ALFALFA footprint with SDSS overlay, by B. Kent

ALFALFA footprint with SDSS overlay, by B. Kent

The map above is a projection of the sky with coordinate lines of right ascension and declination. The blue areas represent the planned survey coverage of ALFALFA. The red shows the coverage of the Sloan Digital Sky Survey (SDSS), an optical survey that has photometry and spectroscopic redshifts for hundreds of thousands of galaxies. The SDSS footprint (sky coverage) is shown for comparison purposes. Where there is overlap, we’ll be able to use the two datasets in a complementary manner.

The middle chunk in the picture is our “spring” sky. This extends from 7hours:30 minutes to 14h:30m in right ascension (R.A) and from 0 to 36 degrees in declination. (R.A. is the equivalent of longitude for stellar coordinates and runs from 0 to 24 hours. Declination is the equivalent of latitude and uses degrees.) We refer to this region as our “spring” sky because this part of the sky is visible at night during spring months. Of course, I use the word “spring” very generally, as we are currently observing the spring sky of our survey, and January and February do not qualify as spring (especially in Ithaca). The other two chunks you see are actually contiguous and constitute our “fall” sky. The declination range is the same as for the spring sky and the R.A. ranges from 22 to 3 hours.  Once again, the “fall” refers to the fact that this part of the sky is visible during fall months and is a loosely used term.  (November and December?  Not really fall in my opinion.)
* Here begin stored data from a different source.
Relaxed structures from a DFT study of Co on Ru's site at the basal ⟨a⟩ edge dislocation in Ru (P63/mmc)

They can include metastable forms and reference structures, such as a clean host or a free molecule. Learned potentials proposed many of the starting structures, and made any amorphous part.

The defect in the dipole's cell (CoRu743, net moment 1 μB), relaxed in PBEsol with the first 498 atoms held:
744
Lattice="41.8698 0 0 0.0729 25.5336 2.3305 0 0 9.3219" pbc="T T T"
Ru 9.901 5.577 0.554
Ru 4.471 1.298 0.74
Ru 15.733 1.311 0.733
Ru 7.262 1.406 0.698
Ru 10.095 1.443 0.69
Ru 12.938 1.419 0.696
Ru 4.173 5.471 0.749
Ru 16.022 5.474 0.738
Ru 7.103 5.578 0.681
Ru 13.245 5.621 0.669
Ru 24.102 0.865 0.804
Ru 21.319 1.009 0.784
Ru 1.676 1.15 0.764
Ru 18.534 1.159 0.763
Ru 29.698 4.915 0.788
Ru 32.416 4.92 0.789
Ru 26.981 4.971 0.786
Ru 24.264 5.072 0.781
Ru 37.849 5.077 0.781
Ru 21.541 5.201 0.775
Ru 40.57 5.202 0.775
Ru 1.43 5.335 0.768
Ru 18.815 5.339 0.767
Ru 8.628 3.496 1.405
Ru 11.547 3.532 1.365
Ru 0.19 3.17 1.537
Ru 20.036 3.173 1.536
Ru 2.963 3.311 1.514
Ru 17.249 3.324 1.504
Ru 5.788 3.47 1.456
Ru 14.428 3.473 1.461
Ru 31.063 7.032 1.546
Ru 25.691 7.139 1.548
Ru 28.376 7.061 1.546
Ru 33.751 7.065 1.547
Ru 36.436 7.144 1.549
Ru 25.809 11.398 1.529
Ru 23.187 11.537 1.545
Ru 23.345 15.846 1.531
Ru 25.554 2.906 1.566
Ru 22.799 3.031 1.552
Ru 23.013 7.254 1.551
Ru 39.115 7.257 1.551
Ru 20.35 7.39 1.56
Ru 41.782 7.389 1.557
Ru 2.553 7.53 1.575
Ru 17.712 7.539 1.58
Ru 5.15 7.698 1.622
Ru 15.136 7.723 1.636
Ru 20.576 11.691 1.563
Ru 41.578 11.687 1.561
Ru 2.316 11.837 1.58
Ru 17.971 11.848 1.583
Ru 4.92 11.984 1.602
Ru 15.368 11.998 1.605
Ru 7.533 12.089 1.621
Ru 10.146 12.115 1.636
Ru 12.755 12.094 1.623
Ru 20.738 16.004 1.55
Ru 18.112 16.15 1.561
Ru 4.835 16.262 1.568
Ru 7.493 16.35 1.574
Ru 15.468 16.273 1.569
Ru 10.153 16.38 1.577
Ru 12.812 16.356 1.575
Ru 7.663 7.888 1.708
Ru 12.62 7.874 1.74
Ru 10.159 7.818 1.769
Ru 11.422 5.6 2.842
Ru 8.68 5.588 2.918
Ru 8.665 1.425 3.028
Ru 11.523 1.447 3.008
Ru 14.332 1.374 3.049
Ru 5.598 5.536 3.048
Ru 25.491 0.802 3.143
Ru 22.711 0.936 3.125
Ru 19.927 1.083 3.104
Ru 3.072 1.224 3.084
Ru 17.135 1.235 3.081
Ru 5.876 1.366 3.051
Ru 28.34 4.937 3.118
Ru 31.057 4.91 3.119
Ru 25.622 5.018 3.114
Ru 36.492 5.023 3.114
Ru 22.904 5.135 3.109
Ru 39.209 5.138 3.109
Ru 0.062 5.268 3.103
Ru 20.179 5.269 3.102
Ru 2.804 5.402 3.094
Ru 17.424 5.408 3.087
Ru 14.637 5.551 3.055
Ru 28.409 9.181 3.082
Ru 31.069 9.156 3.08
Ru 33.728 9.185 3.083
Ru 25.753 9.265 3.088
Ru 36.386 9.271 3.089
Ru 23.11 9.389 3.096
Ru 39.031 9.393 3.096
Ru 20.483 9.535 3.108
Ru 41.662 9.532 3.106
Ru 2.405 9.682 3.123
Ru 17.877 9.694 3.126
Ru 23.251 13.691 3.074
Ru 20.646 13.848 3.094
Ru 2.259 13.991 3.11
Ru 18.035 14.002 3.112
Ru 4.883 14.128 3.126
Ru 15.413 14.139 3.127
Ru 7.516 14.218 3.138
Ru 12.781 14.225 3.141
Ru 10.149 14.255 3.145
Ru 23.505 17.998 3.076
Ru 20.871 18.149 3.099
Ru 18.208 18.285 3.106
Ru 4.784 18.389 3.108
Ru 15.529 18.399 3.109
Ru 7.47 18.469 3.11
Ru 10.157 18.503 3.111
Ru 12.845 18.476 3.11
Ru 21.185 22.365 3.122
Ru 18.419 22.509 3.104
Ru 4.67 22.621 3.091
Ru 15.664 22.633 3.09
Ru 7.418 22.709 3.08
Ru 10.166 22.745 3.076
Ru 12.916 22.717 3.08
Ru 4.992 9.849 3.151
Ru 15.295 9.866 3.158
Ru 7.577 9.971 3.202
Ru 10.145 9.992 3.228
Ru 12.716 9.982 3.209
Ru 10.095 3.496 3.707
Ru 12.965 3.523 3.729
Ru 4.374 3.387 3.818
Ru 15.847 3.402 3.819
Ru 7.219 3.535 3.766
Ru 6.004 24.78 3.836
Ru 14.339 24.794 3.835
Ru 8.776 24.852 3.818
Ru 11.563 24.857 3.816
Ru 26.929 2.857 3.902
Ru 24.178 2.965 3.89
Ru 21.42 3.101 3.875
Ru 40.679 3.101 3.876
Ru 1.574 3.241 3.858
Ru 18.645 3.248 3.851
Ru 29.719 7.038 3.877
Ru 32.407 7.041 3.877
Ru 27.032 7.095 3.877
Ru 35.094 7.098 3.878
Ru 24.351 7.192 3.88
Ru 37.776 7.198 3.88
Ru 21.679 7.32 3.885
Ru 40.451 7.322 3.884
Ru 1.236 7.458 3.894
Ru 19.028 7.463 3.896
Ru 3.858 7.61 3.922
Ru 16.419 7.627 3.931
Ru 27.124 11.348 3.852
Ru 24.496 11.463 3.868
Ru 21.881 11.614 3.884
Ru 1.012 11.762 3.901
Ru 19.273 11.769 3.903
Ru 3.618 11.914 3.922
Ru 16.671 11.926 3.925
Ru 6.225 12.043 3.942
Ru 14.065 12.057 3.946
Ru 22.046 15.927 3.871
Ru 19.427 16.079 3.886
Ru 3.511 16.205 3.895
Ru 16.792 16.215 3.895
Ru 6.163 16.311 3.901
Ru 14.141 16.321 3.902
Ru 8.823 16.374 3.906
Ru 11.482 16.376 3.906
Ru 22.414 20.2 3.89
Ru 19.677 20.339 3.882
Ru 3.369 20.455 3.876
Ru 16.955 20.466 3.876
Ru 6.086 20.557 3.871
Ru 8.803 20.618 3.868
Ru 11.521 20.618 3.868
Ru 14.239 20.567 3.871
Ru 22.684 24.381 3.895
Ru 19.899 24.53 3.872
Ru 3.228 24.663 3.855
Ru 17.116 24.674 3.852
Ru 6.408 7.809 3.983
Ru 13.884 7.835 4.021
Ru 8.841 12.116 3.961
Ru 11.449 12.112 3.962
Ru 8.9 7.882 4.086
Ru 11.399 7.853 4.086
Ru 10.269 5.571 5.209
Ru 13.051 5.58 5.301
Ru 21.319 1.009 5.445
Ru 1.677 1.151 5.426
Ru 18.533 1.158 5.423
Ru 4.471 1.296 5.399
Ru 15.732 1.314 5.398
Ru 7.263 1.408 5.362
Ru 10.099 1.441 5.35
Ru 12.938 1.415 5.354
Ru 29.699 4.918 5.45
Ru 32.417 4.917 5.449
Ru 26.981 4.971 5.446
Ru 24.264 5.072 5.442
Ru 37.85 5.078 5.442
Ru 21.542 5.2 5.436
Ru 40.57 5.203 5.437
Ru 1.424 5.335 5.429
Ru 18.805 5.34 5.428
Ru 4.2 5.466 5.408
Ru 16.055 5.485 5.403
Ru 6.974 5.611 5.356
Ru 27.08 9.217 5.416
Ru 29.738 9.161 5.411
Ru 32.398 9.161 5.412
Ru 35.058 9.222 5.416
Ru 24.429 9.324 5.422
Ru 37.711 9.328 5.423
Ru 21.794 9.461 5.431
Ru 40.349 9.462 5.431
Ru 1.101 9.605 5.444
Ru 19.177 9.613 5.447
Ru 24.552 13.614 5.393
Ru 21.949 13.77 5.415
Ru 19.341 13.926 5.434
Ru 3.57 14.062 5.449
Ru 22.193 18.076 5.422
Ru 19.542 18.219 5.433
Ru 3.444 18.335 5.437
Ru 16.87 18.346 5.438
Ru 6.126 18.435 5.439
Ru 14.188 18.442 5.44
Ru 8.813 18.493 5.441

The declination limits on the survey are placed mostly by the telescope itself; Arecibo can only look so far away from zenith (straight overhead). Arecibo is located at about 18 degrees latitude, so we are looking about 18 degrees north and south of zenith. The R.A. ranges are designed both to include interesting local structures (discussed here) and to avoid the Galactic Plane, as there are lots of other astronomers who study our own Galaxy and use Arecibo to observe that part of the sky.

A friend asked me a very thoughtful question the other day: “Why do you observe at night?” I had been telling her about how I had been observing at night recently, explaining one of the reasons I hadn’t been around much. At first, she accepted that without much thought because of course you observe at night, right? Later, though, she asked me why we observe at night since radio telescopes can observe all the time.

Indeed, one of the advantages of radio astronomy is that observations can take place all the time. While the Sun is a radio source, it is not bright enough to prevent other observations from occuring during the day. In fact, observations are scheduled on Arecibo around the clock. You can visit this link to see a pictorial representation of the Arecibo schedule. Downtime for maintennance of the telescope preferentially occurs during the daytime, as makes sense both for daylight and worker’s schedules.

While observations can occur around the clock, ALFALFA observations occur at night (or only slightly before/after sunrise/sunset). There are two main reasons for this. The first is that the Sun can affect our observations. While it doesn’t drown the sky at radio wavelengths like it does in the optical, it is still a strong radio source. Since we observe with the telescope in a fixed position, the Sun moves relative to the receiver throughout the day. While we would avoid pointing the receiver somewhere it would cross the Sun’s path, it would come near the receiver at some point and a little bit of power would be registered by the very edges of the beam (the sidelobes). This would change the base power level (baseline) that we look for signals against. Since we are looking for very faint signals, having the baseline vary would make it much harder to find the galaxies we are interested in. The other reason for observing at night is that typically there is less RFI (radio frequency interference). RFI is generated because people use radio frequencies for communication. Since it is the result of human activitity, RFI is also often less of a problem at night.

So, we will continue to observe at night in order to help us detect those very faint galaxies. And while I may complain about the late nights and daytime sleeping, I have to admit it wouldn’t feel like observing if it happened during the day. I guess that’s the optical astronomer in me.